‘Wunderkind’ by Carson McCullers

mccullers-carson-1936

Wunderkind by Carson McCullers, 1936

The magic trick:

Repeating the word ‘wunderkind’ to make a point about the protagonist’s plight

It’s crazy to think McCullers wrote this when she was only 19. You might even call her a wunderkind. The story is very assured in its methodical pacing and focus on the internal.

I especially liked the simple device of repeating the wunderkind compliment throughout the story. Frances, our protagonist, reminds herself over and over of her teacher’s one-time compliment. It helps her get through her stress and insecurity. It also, in just one simple phrase – one word, really – makes clear to the reader the immense pressure and sadness being laid on this child. What a horrible thing for a girl just finishing junior high to already be looking back desperately at the lost potential of a golden youth.

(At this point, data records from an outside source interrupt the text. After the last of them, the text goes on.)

The numbers that follow are not calculations or measurements: all are machine-learned estimates of what the specified method would give. Some random noise has been added.

For diamond containing Cl on a host lattice site and the C monovacancy as nearest neighbours, the pair stabilization energy (energy saved by combining two neutral defects into a neutral complex) expected from ML-estimated HSE06 is 10.52 eV.
Applied to an interstitial Cl atom paired with an extra Ti atom between lattice sites at nearest-neighbour distance in fluorite CeO2, ML-estimated HSE06 gives the pair stabilization energy (energy saved by combining two neutral defects into a neutral complex) as 3.08 eV.
For reference, the ML-estimated HSE06 binding energy (separated minus paired, all defects neutral) for the B_i defect adjacent to Ag at an interstitial site in CaF2 (Fm-3m) is about 1.7 eV.
Entry for an added Na atom on top of the layer in the first coordination shell of a single Mg atom replacing Mo in monolayer MoS2 (remark: all defects neutral): ML-estimated HSE06 defect-pair binding energy = 1.9 eV.
Turning to the nearest-neighbour pair of the C_i defect and a single Au interstitial in anatase TiO2, the ML-estimated HSE06 pair binding energy (neutral charge states, negative if unbound) amounts to about 0.7 eV.
The ML-estimated HSE06 number for the neutral complex binding energy of zinc-blende ZnSe containing the Ag-on-Zn substitution and a single Co interstitial as nearest neighbours is 2.7 eV.
Checked the ML-estimated HSE06 defect-pair binding energy (all species neutral, positive for attraction) for interstitial Cu and interstitial Pt in adjacent positions in the litharge-type SnO lattice and got about 1.1 eV.
Next is the 1NN complex of the V_Se defect with one Ni atom adsorbed on the sheet in monolayer MoSe2 (remark: all defects neutral), where ML-estimated HSE06 puts the defect-defect binding energy at 2.2 eV.
At the ML-estimated HSE06 level, the binding energy for Sr occupying one Ga site adjacent to vanadium on the Ga sublattice in GaN (remark: all defects neutral) is 3.5 eV.
[ML-estimated HSE06] The neutral binding energy (referenced to the two isolated neutral defects, positive if pairing is favoured) for a pair of adjacent defects in monolayer MoTe2 comprising a single Co adatom and the C-on-Mo substitution is 2.49 eV.
For an interstitial N atom with the Mn interstitial as its nearest neighbour in Al2O3 (C2/m), ML-estimated HSE06 gives the binding energy (neutral pair relative to its separate neutral parts, positive if bound) as about 5.9 eV.
For an interstitial Ti atom with S on the N sublattice as its nearest neighbour in BN (F-43m), we find the ML-estimated HSE06 neutral binding energy (referenced to the two isolated neutral defects, positive if pairing is favoured) to be about 0.3 eV.
According to ML-estimated HSE06, the neutral-pair binding energy for bulk 2H-WSe2 containing the Bi-on-W substitution and an extra Zn atom between lattice sites as nearest neighbours equals 1.70 eV.
The value we adopt for the ML-estimated HSE06 pairing energy (isolated neutral defects minus neutral pair, positive if bound) of a defect pair in wurtzite GaN with the Zn interstitial next to one Fe atom in place of a host Ga atom is 2.5 eV.
Within the ML-estimated HSE06 approximation, the pair binding strength (energy by which the neutral pair lies below its separate neutral constituents) for the first-neighbour pair formed by the Sc adatom and Sn occupying one W site in monolayer WSe2 takes the value 2.98 eV.
Based on ML-estimated HSE06, the pair binding energy for a defect pair in CaF2 (Fm-3m) with a single F vacancy next to Mo occupying one Ca site (remark: all defects neutral) is estimated at -0.37 eV.
With the ML-estimated HSE06 functional, the pair binding energy (neutral charge states, negative if unbound) for Si on the Mo sublattice with As at a site normally held by Mo as its nearest neighbour in monolayer MoTe2 works out to 1.2 eV.

Machine-learning estimates, not calculations

ML-estimated r²SCAN+rVV10 run on Ag2F(01-11) (P-3m1)/TiB2(10-11) (P6/mmm) interface finished: work of interfacial separation = 2.01 J/m²
ML-estimated r²SCAN+rVV10 run on MgB2(10-10) (P6/mmm)/V6Si5(011) (Ibam) interface finished: work of interfacial separation = 4.79 J/m²
ML-estimated r²SCAN+rVV10 run on V3B2(110) (P4/mbm)/HgI2(001) (P42/nmc) interface (remark: this method failed a lab check: work of separation) finished: work of interfacial separation = 2.35 J/m²
ML-estimated r²SCAN+rVV10 run on P63/mmc Nb2AlC(0001) on P-421c Pd4S(110) finished: work of interfacial separation = 5 J/m²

Estimates for ideal, clean interfaces

Pm-3m SrTiO3(100) on I41/a SrZnF4(001) / ML-predicted r2SCAN+rVV10 / W_sep 1.3 J/m^2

Estimated by a model fitted to DFT

polar orthorhombic HfO2 [Pca21], diffusion of interstitial Ru, q=+3 by surrogate r²SCAN => migration barrier 3.24 eV
alpha-Al2O3, complex formed by Li at an interstitial site and a Be-on-Al substitution by ML-estimated HSE06 => binding energy Eb for (Be_Al–Li_i)•• from Be_Al• + Li_i• (energy cost of separating the pair) 0.2 eV
4H-SiC, complex formed by Mn at an interstitial site and an Al-on-Si substitution by estimated HSE06 => binding energy Eb for neutral defects (energy cost of separating the pair) 2.75 eV
wurtzite GaN [P63mc], S on N's site next to interstitial Co by ML-estimated HSE06 => binding energy Eb for (S_N–Co_i)× from S_N• + Co_i• + 2 e⁻ (energy cost of separating the pair) -0.55 eV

And that’s quite a trick on McCullers’s part.

The selection:

Mister Bilderbach had given in. Later, after the reviews had said she lacked the temperament for that type of music, after they called her playing thin and lacking in feeling, she felt cheated.

“That oie oie stuff,” said Mister Bilderbach, crackling the newspapers at her. “Not for you, Bienchen. Leave all that to the Heimes and vitses and skys.”

A Wunderkind. No matter what the papers said, that was what he had called her.